**Selected excerpt:**
============

Re: Guidance for event-driven indexing

2011-02-15 Thread Rich Cariens
Thanks Jan.

For the JMSUpdateHandler option, how does one plugin a custom UpdateHandler?
I want to make sure I'm not missing any important pieces of Solr processing
pipeline.

Best,
Rich

On Tue, Feb 15, 2011 at 4:36 AM, Jan Høydahl  wrote:

> Solr is multi threaded, so you are free to send as many parallel update
> requests needed to utilize your HW. Each request will get its own thread.
> Simply configure StreamingUpdateSolrServer from your client.
>
> If there is some lengthy work to be done, it needs to be done in SOME
> thread, and I guess you just have to choose where :)
>
> A JMSUpdateHandler sounds heavy weight, but does not need to be, and might
> be the logically best place for such a feature imo.
>
> --
> Jan Høydahl, search solution architect
> Cominvent AS - www.cominvent.com
>
> On 14. feb. 2011, at 17.42, Rich Cariens wrote:
>
> > Thanks Jan,
> >
> > I don't think I want to tie up a thread on two boxes waiting for an
> > UpdateRequestProcessor to finish. I'd prefer to offload it all to the
> target
> > shards. And a special JMSUpdateHandler feels like overkill. I *think* I'm
> > really just looking for a simple API that allows me to add a
> > SolrInputDocument to the index in-process.
> >
> > Perhaps I just need to use the EmbeddedSolrServer in the Solrj packages?
> I'm
> > worried that this will break all the nice stuff one gets with the
> standard
> > SOLR webapp (stats, admin, etc).
> >
> > Best,
> > Rich
> >
> >
> > On Mon, Feb 14, 2011 at 11:18 AM, Jan Høydahl 
> wrote:
> >
> >> Hi,
> >>
> >> One option would be to keep the JMS listener as today but move the
> >> downloading
> >> and transforming part to a SolrUpdateRequestProcessor on each shard. The
> >> benefit
> >> is that you ship only a tiny little SolrInputDocument over the wire with
> a
> >> reference to the doc to download, and do the heavy lifting on Solr side.
> >>
> >> If each JMS topic/channel corresponds to a particular shard, you could
> >> move the whole thing to Solr. If so, a new JMSUpdateHandler could
> perhaps
> >> be a way to go?
> >>
> >> --
> >> Jan Høydahl, search solution architect
> >> Cominvent AS - www.cominvent.com
> >>
> >> On 14. feb. 2011, at 16.53, Rich Cariens wrote:
> >>
> >>> Hello,
> >>>
> >>> I've built a system that receives JMS events containing links to docs
> >> that I
> >>> must download and index. Right now the JMS receiving, downloading, and
> >>> transformation into SolrInputDoc's happens in a separate JVM that then
> >> uses
> >>> Solrj javabin HTTP POSTs to distribute these docs across many index
> >> shards.

============

**Task instructions:** In the thread on event-driven indexing, what does Jan Høydahl say should be configured from the client in order to send parallel update requests to Solr?

============

Simulation summary

When La₇SnCl₁₂ (space group R3̄) is calculated with r2SCAN+rVV10, the occupation n_5p per Sn atom is 3.0, the band center ε_5p − EF of occupied Sn states is -1.97 eV, the occupation n_3p per Cl atom is 5.4 and the band center ε_3p − EF of occupied Cl states is -6.06 eV.
We ran r²SCAN on Na₃AgHf₂Se₆ (space group C2/m) and found that its occupation n_4d per Ag atom is 9.9, its mean energy of the filled silver 4d states measured from the valence band edge is -3.01 eV, its occupation n_5d per Hf atom is 2.6, its occupation n_4p per Se atom is 4.9 and its mean energy of the filled selenium 4p states measured from the valence band edge is -2.52 eV.
When GaCrNbO₆ (space group P4₂nm) is calculated with r2SCAN+U, the occupation n_4s per Ga atom is 0.5, the mean energy of the filled gallium 4s states measured from the valence band edge is -6.45 eV, the occupation n_4p per Ga atom is 0.7, the mean energy of the filled gallium 4p states measured from the valence band edge is -4.56 eV, the occupation n_3d per Cr atom is 3.9 and the mean energy of the filled chromium 3d states measured from the valence band edge is -3.12 eV.
When L12 Mg₃In (space group Pm3̄m) is calculated with r²SCAN, the occupation n_5s per In atom is 1.7, the band center ε_5s − EF of occupied In states is -5.62 eV, the occupation n_5p per In atom is 3.6 and the band center ε_5p − EF of occupied In states is -2.48 eV.
When La₂IrAgIn (space group P2₁/m) is calculated with r²SCAN, the occupation n_5d per La atom is 2.1, the band center ε_5d − EF of occupied La states is -2.26 eV, the occupation n_4f per La atom is 0.2, the band center ε_4f − EF of occupied La states is -1.89 eV, the occupation n_5d per Ir atom is 8.0 and the band center ε_5d − EF of occupied Ir states is -2.63 eV.
When Ba3PdGa3 (space group Cmcm) is calculated with r²SCAN, the occupation n_4p per Ga atom is 2.7 and the band center ε_4p − EF of occupied Ga states is -1.99 eV.
We ran r²SCAN on Sc₅Sb₄Se (space group Immm) and found that its occupation n_4p per Se atom is 4.8 and its band center ε_4p − EF of occupied Se states is -4.67 eV.
We ran r²SCAN on magnesium tetraboride (MgB₄) (space group Pnma) and found that its occupation n_2p per B atom is 2.7 and its mean energy of the filled boron 2p states measured from the valence band edge is -5.89 eV.
When TlCd2NpO6 (space group R3) is calculated with r²SCAN, the occupation n_6d per Np atom is 1.8, the mean energy of the filled neptunium 6d states measured from the valence band edge is -4.02 eV, the occupation n_5f per Np atom is 3.5, the mean energy of the filled neptunium 5f states measured from the valence band edge is -2.40 eV, the occupation n_2p per O atom is 4.7 and the mean energy of the filled oxygen 2p states measured from the valence band edge is -2.61 eV.
When CaAs₂I₈ (space group P1̄) is calculated with r2SCAN+rVV10, the occupation n_4s per As atom is 1.9, the mean energy of the filled arsenic 4s states measured from the valence band edge is -10.15 eV, the occupation n_4p per As atom is 2.8, the occupation n_5p per I atom is 5.2 and the mean energy of the filled iodine 5p states measured from the valence band edge is -1.40 eV.
We ran r²SCAN on thallium(I) orthovanadate (Tl₃VO₄) (space group Imm2) and found that its occupation n_6s per Tl atom is 1.7, its mean energy of the filled thallium 6s states measured from the valence band edge is -3.27 eV, its occupation n_6p per Tl atom is 0.7, its mean energy of the filled thallium 6p states measured from the valence band edge is -3.01 eV, its occupation n_3d per V atom is 3.0 and its mean energy of the filled vanadium 3d states measured from the valence band edge is -3.33 eV.
We ran r2SCAN+rVV10 on C₂₄H₃₈N₂O₄ (space group P1̄) and found that its occupation n_2p per C atom is 2.9, its mean energy of the filled carbon 2p states measured from the valence band edge is -4.69 eV, its occupation n_1s per H atom is 0.6, its mean energy of the filled hydrogen 1s states measured from the valence band edge is -5.03 eV, its occupation n_2p per O atom is 4.7 and its mean energy of the filled oxygen 2p states measured from the valence band edge is -2.42 eV.
We ran r2SCAN+U on Gd₅Co₂O₁₂ (space group P1) and found that its occupation n_2p per O atom is 4.8 and its mean energy of the filled oxygen 2p states measured from the valence band edge is -2.19 eV.
When CmMoO4Cl (space group Pc) is calculated with r²SCAN, the occupation n_2p per O atom is 4.7, the mean energy of the filled oxygen 2p states measured from the valence band edge is -2.80 eV, the occupation n_3p per Cl atom is 5.4 and the mean energy of the filled chlorine 3p states measured from the valence band edge is -1.41 eV.
When Cs₂Pa₂Se₅ (space group Cmce) is calculated with r2SCAN+rVV10, the occupation n_5p per Cs atom is 6.0, the mean energy of the filled cesium 5p states measured from the valence band edge is -9.56 eV, the occupation n_6d per Pa atom is 2.5, the occupation n_5f per Pa atom is 1.7, the mean energy of the filled protactinium 5f states measured from the valence band edge is -1.38 eV and the occupation n_4p per Se atom is 4.6.
We ran r²SCAN on MgZrPtAu (space group F4̄3m) and found that its occupation n_4d per Zr atom is 3.2, its band center ε_4d − EF of occupied Zr states is -2.90 eV, its occupation n_5d per Pt atom is 9.1, its band center ε_5d − EF of occupied Pt states is -3.50 eV, its occupation n_5d per Au atom is 9.6 and its band center ε_5d − EF of occupied Au states is -5.38 eV.
When Sr₂YFe₂GaO₇ (space group Cc) is calculated with r2SCAN+U, the occupation n_4p per Ga atom is 0.8, the mean energy of the filled gallium 4p states measured from the valence band edge is -4.97 eV, the occupation n_2p per O atom is 5.2 and the mean energy of the filled oxygen 2p states measured from the valence band edge is -3.65 eV.
We ran r²SCAN on Sr₃Pt₈Bi (space group R3m) and found that its occupation n_5d per Pt atom is 9.1, its band center ε_5d − EF of occupied Pt states is -3.11 eV, its occupation n_6s per Bi atom is 1.9, its band center ε_6s − EF of occupied Bi states is -11.27 eV, its occupation n_6p per Bi atom is 3.2 and its band center ε_6p − EF of occupied Bi states is -3.76 eV.
When Tl₂PuSnSe₄ (space group P2/m) is calculated with r2SCAN+rVV10, the occupation n_6s per Tl atom is 1.9, the band center ε_6s − EF of occupied Tl states is -4.85 eV, the occupation n_6p per Tl atom is 1.0, the occupation n_6d per Pu atom is 2.2, the occupation n_5f per Pu atom is 5.2 and the band center ε_5f − EF of occupied Pu states is -1.57 eV.
When Pd₂Pt₉In (space group P4/mmm) is calculated with r²SCAN, the occupation n_5p per In atom is 2.1 and the band center ε_5p − EF of occupied In states is -4.86 eV.
We ran r²SCAN on Sr₂Sc₂Ge₂O (space group I4/mmm) and found that its occupation n_2p per O atom is 5.0 and its band center ε_2p − EF of occupied O states is -5.88 eV.
We ran r2SCAN+U on yttrium nickelate (YNiO₃) (space group P6₃cm) and found that its occupation n_4d per Y atom is 1.2, its band center ε_4d − EF of occupied Y states is -3.02 eV, its occupation n_3d per Ni atom is 8.0, its band center ε_3d − EF of occupied Ni states is -3.70 eV, its occupation n_2p per O atom is 5.0 and its band center ε_2p − EF of occupied O states is -2.54 eV.
When UPtAl (space group P-62m) is calculated with r²SCAN, the occupation n_3p per Al atom is 2.0 and the band center ε_3p − EF of occupied Al states is -3.08 eV.
When NaBa₂ReN₄ (space group P2₁/m) is calculated with r²SCAN, the occupation n_5p per Ba atom is 6.0, the mean energy of the filled barium 5p states measured from the valence band edge is -11.60 eV, the occupation n_5d per Re atom is 4.5, the mean energy of the filled rhenium 5d states measured from the valence band edge is -3.69 eV, the occupation n_2p per N atom is 4.3 and the mean energy of the filled nitrogen 2p states measured from the valence band edge is -1.75 eV.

============

**Response to the task:** StreamingUpdateSolrServer